Train Derailment, Fire Forces Ohio Evacuations

ARCADIA, Ohio -- A freight train carrying volatile chemicals derailed about 50 miles south of Toledo Sunday morning, causing at least 15 tanker cars to catch fire and explode and forcing evacuations of nearby homes, a fire official said. No injuries have been reported.

Capt. Jim Breyman of the Arcadia Fire Department said the call came in at about 2:15 a.m., and estimates 15 to 18 tanker cars carrying ethanol derailed.

About 20 homes were evacuated in the area about two miles west of the village of Arcadia, but it was unclear exactly how many people were in those homes, he said.

The scene was intense and dramatic.

"We're talking fireballs," he said of the explosion. "When they went thousands of feet in the air, they could be seen from 20-plus miles away."
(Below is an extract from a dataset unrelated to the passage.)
ML-DFT-r2SCAN gives a dilute Ni solute in Cr in Im-3m an impurity solution energy relative to its pure element of 0.5 eV.

ML-DFT-r2SCAN predicts that the dilute limit of La doping in bcc Ta has an impurity solution energy relative to its pure element of 2.9 eV.

ML-DFT-r2SCAN gives the dilute limit of Re doping in Mn in Im-3m an impurity solution energy relative to its pure element of 0.2 eV.

ML-DFT-r2SCAN predicts that the dilute limit of Nb doping in Cu has an impurity solution energy relative to its pure element of 1.3 eV.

Authorities were assessing whether to send in crews to put out the blaze or to wait for it to burn out, he said. A primary concern was that one end of a string of seven chemical-filled cars was near the fire and could not be moved but had not vented or burned, creating the possibility of a chain reaction if it were to explode.

The burning cars, scattered on either side of the tracks, had been separated from most of the rest of the train.

The Ohio Environmental Protection Agency was testing waterways in the area Sunday morning to see if there was any contamination, but Breyman said he expected most of the fuel to be burned up in the blaze.

An initial concern was that the derailment and explosions happened next to a fertilizer plant, and Breyman said it was fortunate the fire didn't spread there.

"I've been a fireman for almost 30 years now and I've seen a lot, never seen anything like this," Breyman said. "It was beyond words."

The train was headed from Chicago to North Carolina with 62 cars loaded with ethanol, and preliminary information indicated about half those cars derailed, Norfolk Southern spokesman Rudy Husband said. He said he had no information on what caused the derailment.